One of the greatest challenges for us - and a situation that needs to be addressed in Scotland - is the inconsistency of telecom provision. Scotland has so much going for it as a home of tech innovation, but there needs to be greater investment in national infrastructure to improve connectivity and drive Scotland’s digital future.

What has been the most rewarding piece of work you've undertaken?

We have had the opportunity to truly help public sector organisations by providing them with the very best digital services. For example, we gave a “friends and family” rate to Unesco World Heritage – which is the records for Aberdeen City council. These records are a great historical resource, dating all the way to when Aberdeen City Council was a “court”. By helping them digitise their records, we have ensured that historians anywhere can access and research their wonderfully rich data set.

How can Scotland bridge the digital skills gap?

The way to bridge the skills gap is to get young people interested in technology, train them in the skills they need, and show them the opportunities that are out there. Tech companies need to work with the government to do this.
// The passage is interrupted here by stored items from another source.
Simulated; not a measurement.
{"formula": "Eu3Pt7B2", "space_group": "R-3m", "property": "orbital make-up of the electronic states", "method": {"name": "r²SCAN, with Löwdin's projections of the states", "program": "our DFT code", "known_error": "In our tests on 61 crystals, our DFT code and VASP agreed within 0.05 eV on a centre and 1 point on a share nine times in ten, but another choice of orbitals often changes a share by 10 to 60% of itself, and typically moves a centre by 0.1 eV, or by 0.3 for an early metal's d and 0.7 for a metal's p."}, "notes": ["Our DFT code projects the states on free atoms' orbitals, made orthogonal by Löwdin's method, and our own script averages over energy, so counts and shares are approximate.", "A shell's centre is the mean energy of the middle 80% of its filled states, over all its element's atoms, and its marks are the means around their 10% and 90% points. Its count includes its share of the bonds, so a formally empty shell has one too.", "Energies are from the Fermi level, and states are counted down to −12 eV, or −17 for Eu 5d and B 2p. A shell may have gaps between its marks, so its centre is a mean and needn't be a level. Weight in a distant band can pull a mark far out, and the centre too.", "Densities of states are of both spins, and are converged to about 5%, except beside narrow peaks and in dips. Those at the Fermi level are averaged over about 0.1 eV, so beside a steep edge they take in its tail.", "The rest of the states lies in shells that aren't named, such as most elements' outer s, or in no orbital, as between the atoms. Most metals' empty p shells aren't projected on, so their neighbours' counts and shares take in part of that weight.", "The d shell of Eu is wide enough to take in part of the neighbours' states, so its weight in the filled states and at the Fermi level can be too high.", "These states are calculated without spin–orbit coupling, which would split Eu 4f and Pt 5d.", "The remaining notes are on the crystal's structure and ground state.", "r²SCAN puts Eu's filled 4f levels too high, which narrows the gap of a compound of divalent Eu or closes it, and its volume can be 5% too small.", "r²SCAN can choose the wrong magnetic order in a metal."], "caution": "Some of these results are doubtful; see the notes after them.", "values": {"filled_shells": {"Eu 5d": {"electrons_per_atom": 1.7, "centre_eV": -3.34, "lower_mark_eV": -6.9, "upper_mark_eV": -0.7}, "Eu 4f": {"electrons_per_atom": 6.8, "centre_eV": -0.24, "lower_mark_eV": -0.5, "upper_mark_eV": -0.1}, "Pt 5d": {"electrons_per_atom": 8.9, "centre_eV": -3.74, "lower_mark_eV": -6.2, "upper_mark_eV": -1.7}, "B 2p": {"electrons_per_atom": 2.5, "centre_eV": -5.36, "lower_mark_eV": -7.7, "upper_mark_eV": -1.2}}, "states_at_the_fermi_level_per_eV_per_atom": 0.56, "mean_states_per_eV_per_atom_in_ranges_from_the_fermi_level": {"−1.5 to 0 eV": 1.53, "−0.3 to 0 eV": 4.26, "0 to 0.3 eV": 0.28, "0 to 1.5 eV": 0.4}, "shares_at_the_fermi_level_percent": {"Eu 4f": 79, "Pt 5d": 9, "Eu 5d": 4, "B 2p": 3, "the rest": 4}, "states_at_the_fermi_level_per_eV_per_atom_of_its_element": {"Eu 5d": 0.1, "Eu 4f": 1.76, "Pt 5d": 0.089, "B 2p": 0.096}}, "structure": {"cell": {"a": 5.549, "c": 22.975}, "sites": [["Eu", "3a", 0, 0, 0], ["Eu", "6c", 0, 0, 0.1439], ["Pt", "3b", 0, 0, 0.5], ["Pt", "18h", 0.1655, 0.8345, 0.3988], ["B", "6c", 0, 0, 0.3311]], "relaxed_in": "r²SCAN", "starting_structure": "a measured one from the Crystallography Open Database"}, "ground_state": {"method": "r²SCAN", "program": "our DFT code", "energy_above_hull_meV_per_atom": 0, "magnetic_order": "ferromagnetic"}, "notes_on_the_results": {"notes": ["Averaged over about 0.1 eV, the curve that gives the ranges' means has 1.013 at its own Fermi level, so the figures at the Fermi level depend much on how the states are smeared and sampled.", "Within 1.5 eV of the Fermi level the density of states, per eV and atom and averaged over about 0.1 eV, is highest (5.40) at −0.20 eV. It stays above half of that from −0.38 to −0.08 eV. Within 1.5 eV of the Fermi level it is lowest (0.28) at +0.15 eV.", "The remaining notes are on the crystal's structure and ground state.", "Spin–orbit coupling takes the ground state's density of states at the Fermi level from 0.56 to 1.15 per eV per atom. So large a change may come from a sharp peak, and is then unreliable."]}, "run_times": {"this_property": ["Our DFT code, r²SCAN single point with density of states (12 atoms, 8×8×8 k-mesh, 14×14×14 k-mesh for the density of states, spin-polarised): 1.9 min on 16 vCPUs (AMD EPYC)."]}}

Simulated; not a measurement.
{"formula": "Ta2Nb5Co6", "space_group": "R-3m", "property": "magnetic ordering temperature, exchange couplings and magnons", "method": {"name": "r²SCAN linear response, with a classical Monte Carlo", "program": "The DFT code and UppASD 6.0.2"}, "notes": ["The spins are turned slightly, with all the electrons free to relax, and the energy is mapped on E = −Σ J e·e over pairs of unit vectors, so a positive J favours parallel spins.", "The response is on a k-mesh of 500 points, with 142 empty bands and a smearing of 0.1 eV.", "The model leaves out anisotropy, which can hold a collinear order against a small gain.", "The Curie–Weiss temperature is much rougher than an ordering temperature, and can have the wrong sign where couplings compete.", "A coupling's neighbours are the number of such pairs that an atom of its first site has, on average.", "The values leave out spin–orbit coupling.", "The remaining notes are on the crystal's structure and ground state.", "r²SCAN puts the magnetic metals Cr, Fe and Co too low in energy beside many of their compounds, so one that has been made can seem unstable, most of all where that element is among its competing phases.", "r²SCAN can give a metal moments that are too large, or that the real one lacks, and can choose the wrong order."], "caution": "Some of these results are doubtful; see the notes after them.", "structure": {"cell": {"a": 4.944, "c": 26.409}, "sites": [["Ta", "6c", 0, 0, 0.4496], ["Nb", "3a", 0, 0, 0], ["Nb", "6c", 0, 0, 0.1654], ["Nb", "6c", 0, 0, 0.3456], ["Co", "18h", 0.1628, 0.8372, 0.7454]], "relaxed_in": "r²SCAN", "starting_structure": "a calculated one, made by putting other elements into a structure from the Materials Project or the Crystallography Open Database and relaxing it with the learned potential PET-OMat"}, "values": {"neel_temperature_K": null, "mean_field_temperature_K": null, "curie_weiss_temperature_K": -121, "model_keeps_the_order": false, "magnon_bandwidth_meV": null, "mean_spins_with_what_they_induce_μB": {"Co": 0.9}, "chief_couplings": [{"pair": "Co–Co", "distance_Å": 2.42, "neighbours": 0.667, "spins": "parallel", "J_meV": 23.3}, {"pair": "Co–Co", "distance_Å": 2.42, "neighbours": 1.33, "spins": "opposed", "J_meV": -15.4}, {"pair": "Co–Co", "distance_Å": 2.53, "neighbours": 0.667, "spins": "parallel", "J_meV": 21.7}, {"pair": "Co–Co", "distance_Å": 2.53, "neighbours": 1.33, "spins": "opposed", "J_meV": -6.9}, {"pair": "Co–Co", "distance_Å": 4.28, "neighbours": 1.33, "spins": "parallel", "J_meV": 4.1}, {"pair": "Co–Co", "distance_Å": 4.28, "neighbours": 2.67, "spins": "opposed", "J_meV": 0.1}, {"pair": "Co–Co", "distance_Å": 4.41, "neighbours": 2, "spins": "33% opposed", "J_meV": -1.8}, {"pair": "Co–Co", "distance_Å": 4.94, "neighbours": 2.67, "spins": "parallel", "J_meV": -3.3}, {"pair": "Co–Co", "distance_Å": 4.94, "neighbours": 2, "spins": "parallel", "J_meV": -1.9}, {"pair": "Co–Co", "distance_Å": 4.94, "neighbours": 1.33, "spins": "parallel", "J_meV": -0.4}, {"pair": "Co–Co", "distance_Å": 5.08, "neighbours": 1, "spins": "opposed", "J_meV": -2.5}, {"pair": "Co–Co", "distance_Å": 5.26, "neighbours": 4, "spins": "33% opposed", "J_meV": -1.3}]}, "ground_state": {"method": "r²SCAN", "program": "dft", "energy_above_hull_meV_per_atom": 48, "magnetic_order": "antiferromagnetic"}, "notes_on_the_results": {"notes": ["In this calculation it is a metal.", "All of one atom's couplings add up to: Co +60.8 meV. In such a sum each counts as positive where it favours this order. The model fades them out between 7 and 14 Å, and each sum is of the faded ones, though the chief couplings are given whole. Pairs that the crystal's symmetry relates have different couplings in this order, which no Heisenberg model on a rigid lattice would give. One cause may be that the order strains the cell, so that the pairs' lengths differ from those listed by up to 0.08 Å. The couplings are therefore averaged for all but the magnons, and then add up to: Co −9.69 meV. In the model, parallel spins lie 11 meV per spin above this order, with the structure held.", "Cooled in UppASD, the model ends in a spiral or canted state, 15 meV per spin below this order. In that state the Co–Co pairs at 2.53 Å that are opposed in this order have a mean cosine of +0.80, and the Co–Co pairs at 4.94 Å that are parallel in this order have a mean cosine of −0.33.", "In a classical Monte Carlo (UppASD) the cooled state orders at 38 K, against 82 K in mean field. Since that state isn't the collinear order that was calculated, neither of its temperatures is given as a value. Couplings from small turns may not hold so far from the calculated order, so they suggest only that turning some spins would lower it. Moments this small change their size as they turn, which the model leaves out, so the temperatures may be wrong by a factor of two or more.", "The remaining notes are on the crystal's structure and ground state.", "Another structure of this formula, one from OQMD in space group R-3m too but with its atoms arranged differently, lies 9 meV per atom below the crystal.", "In its magnetic order, a distortion strains the crystal by up to 1.7% and shifts atoms by up to 0.01 Å, which is averaged out in the structure that is given."]}, "run_times": {"this_property": ["r²SCAN single point (13 atoms, 100 k-points, spin-polarised, light settings): 27 s on 4 vCPUs (AMD EPYC).", "r²SCAN single point with exchange couplings (13 atoms, 500 k-points, spin-polarised): 2.0 h on 16 vCPUs (AMD EPYC).", "UppASD, classical Heisenberg Monte Carlo temperature scan with the model's ground state and spin waves (6 spins and 1,120 couplings per cell, supercells of some thousands of spins): 57 s on 16 vCPUs (AMD EPYC).", "Together these used 32 vCPU-hours."]}}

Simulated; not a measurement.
{"formula": "Li2GeSiSe4", "space_group": "Pmn2_1", "property": "relaxed structure and formation energy", "method": {"name": "r²SCAN", "program": "dft", "known_error": "On compounds other than oxides and halides in our tests, it missed measured formation enthalpies by 0.06 eV per atom and volumes by 1.6% on average. Its competing phases and elements may have used any of our builds. Put on one zero, their energies agreed within 0.13 meV per atom in nine of ten, but about one magnetic run in fifty ended in another state."}, "notes": ["A learned potential took the relaxation's first steps, and DFT finished it. No distortion of lower symmetry was looked for, except any that an order of spins or orbitals brings, so the crystal may be unstable against one.", "The hull is built from a list of measured and predicted phases of these elements, in the same method. Most of those were relaxed by a learned potential and then loosely by DFT, which in a few left the potential's cell as it was.", "A label such as Se1 counts that element's sites, in the structure's order.", "Our list of phases has no other structure of this formula, so none was compared.", "The gap in r²SCAN is typically 20 to 30% too narrow, by our tests."], "values": {"formation_energy_eV_per_atom": -0.789, "energy_above_hull_meV_per_atom": 33, "cohesive_energy_eV_per_atom": 3.52, "band_gap_eV": 1.59, "gap_is_direct": false, "least_direct_gap_eV": 1.96, "density_g_per_cm3": 3.75, "volume_Å3_per_atom": 23.82, "magnetic_order": "none", "dimensions_of_bonding": 3, "is_polar": true, "nearest_neighbours_Å": {"Si–Se": 2.26, "Ge–Se": 2.51, "Li–Se": 2.58}, "neighbours": {"Li": "4 Se (1 at 2.58, 1 at 2.59 and 2 at 2.61 Å) [LiSe₄, with angles of 97 to 125°]", "Ge": "4 Se (1 at 2.51, 1 at 2.57 and 2 at 2.82 Å) [GeSe₄, with angles of 98, 101 and 146°]", "Si": "4 Se (2 at 2.26, 1 at 2.30 and 1 at 2.32 Å) [SiSe₄ tetrahedron, angles 106 to 117°]", "Se1": "1 Si at 2.32 Å, 1 Ge at 2.51 Å and 2 Li at 2.61 Å", "Se2": "1 Si at 2.30 Å, 1 Ge at 2.57 Å and 2 Li at 2.59 Å", "Se3": "1 Si at 2.26 Å, 2 Li at 2.58 and 2.61 Å and 1 Ge at 2.82 Å"}, "shortest_distances_of_other_pairs_Å": {"Ge–Si": 3.81, "Li–Ge": 3.87, "Li–Si": 3.9, "Li–Li": 3.95}, "lowest_mixture_of_other_formulas": [{"formula": "Li4SiSe4", "space_group": "P4_2/nmc", "share_of_atoms": 0.562, "formation_energy_eV_per_atom": -1.18, "structure_is_from": "our own calculations"}, {"formula": "GeSe2", "space_group": "P2_1/c", "share_of_atoms": 0.188, "formation_energy_eV_per_atom": -0.317, "structure_is_from": "the Materials Project"}, {"formula": "SiSe2", "space_group": "P2_1/c", "share_of_atoms": 0.188, "formation_energy_eV_per_atom": -0.526, "structure_is_by_analogy": true}, {"formula": "Ge", "share_of_atoms": 0.062}], "energy_above_that_mixture_meV_per_atom": 33}, "structure": {"cell": {"a": 9.238, "b": 6.711, "c": 6.146}, "sites": [["Li", "4b", 0.2482, 0.1851, 0], ["Ge", "2a", 0, 0.707, 0.01], ["Si", "2a", 0, 0.3413, 0.4832], ["Se", "2a", 0, 0.343, 0.1063], ["Se", "2a", 0, 0.6684, 0.5948], ["Se", "4b", 0.2079, 0.1912, 0.5854]], "relaxed_in": "r²SCAN", "before_relaxation": {"source": "a calculated one from the Alexandria database", "space_group": "Pmn2_1", "cell": {"a": 9.253, "b": 6.803, "c": 6.209}, "sites": [["Li", "4b", 0.2493, 0.1852, 0], ["Ge", "2a", 0, 0.7009, 0.0126], ["Si", "2a", 0, 0.3384, 0.4839], ["Se", "2a", 0, 0.3365, 0.1075], ["Se", "2a", 0, 0.6644, 0.5941], ["Se", "4b", 0.2101, 0.1893, 0.5864]]}}, "notes_on_the_results": {"notes": ["Through its 4 Se, Li shares corners with 4 Li (Li–Se–Li 99 to 128°), 4 Ge and 4 Si. Through its 4 Se, Ge shares corners with 8 Li and 4 Si. Through its 4 Se, Si shares corners with 8 Li and 4 Ge.", "The formation energy is relative to bcc Li, diamond Ge, diamond Si and trigonal Se.", "The SiSe₂ in the mixture lies 9 meV per atom below a measured form, which is in space group Ibam (COD 2107125).", "No moments survive from a start with parallel spins.", "The band gap is indirect, from the zone-boundary point k = (0.5, 0.5, 0.5) to the zone-boundary point k = (0, 0.5, 0). The least direct gap lies at the zone-boundary point k = (0.5, 0.5, 0.5). Here k is in the reciprocal axes of the conventional cell."]}, "run_times": {"relaxation_and_ground_state": ["The learned potential PET-MAD, first guess at the structure, which DFT may not use (16 atoms): 9 s on 4 vCPUs (Intel Xeon).", "r²SCAN single point, 2 runs (16 atoms): 45 s (24 k-points, spin-polarised) and 53 s (96 k-points) on 4 vCPUs (Intel Xeon).", "r²SCAN relaxation (16 atoms, 24 k-points, 7 steps): 50 s on 4 vCPUs (Intel Xeon).", "r²SCAN single point with band energies (16 atoms, 24 k-points, bands at 53 k-points): 19 s on 16 vCPUs (Intel Xeon).", "r²SCAN single point with band energies, 5 runs (16 atoms, 24 k-points): from 27 s (bands at 14 k-points) to 49 s (bands at 30 k-points) on 4 vCPUs (Intel Xeon), summing to 2.9 min.", "Together these used 27 vCPU-minutes."]}}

For example, brightsolid employees act as coding trainers for schools in Dundee – an initiative I am extremely proud of.

It is a common misconception that there is a “type of person” right for a career in technology. We need to make sure that young people understand that it doesn’t matter if you didn’t study computer science at Dundee.

The most talented big data analyst I have ever met had a qualification in History of Art and one of the best sales people I have ever worked with in our industry was an ex US Marine with absolutely no formal qualifications that seemed relevant to the role. The tech industry has opportunities for everyone.

Which new technology excites you the most?

The technology I am most excited about is open source analytics, especially the recent announcements that have come from Amazon in this space. Getting access your data has been too expensive for too long and open source analytics will open up some really interesting information that can be used by businesses to great effect. Big data really is a game changer.

I’m also really excited about robotics. I saw a picture of a robotic mule carrying 100kg up a path and it made me realise that in 20 years that same technology would be able to carry me up the stairs, run a bath and put me in it and get me out. This will be a truly wonderful revolution in social care.

The critical thought I was left with was that nothing new is required to achieve this, just the ability to deliver a unit at less than £2,000. This will be a reality inside 20 years if a few of us pull together and make it happen.

What's your favourite app and why?

City Mapper is my favourite app because it unlocks the potential of big data to make decisions easy for the user. Put simply, it tells me what platform to stand on, without me having to think.

What, for you, will 2016 be the year of from a technology/digital standpoint?

2016 will be the year of reducing cost for our customers and the beginning of mainstream adoption of hybrid storage. Most organisations currently don’t store their data in the cloud but that is all about to change due to the availability of secure and cost-effective cloud solutions, such as the Microsoft Azure Cloud that is in our data centres.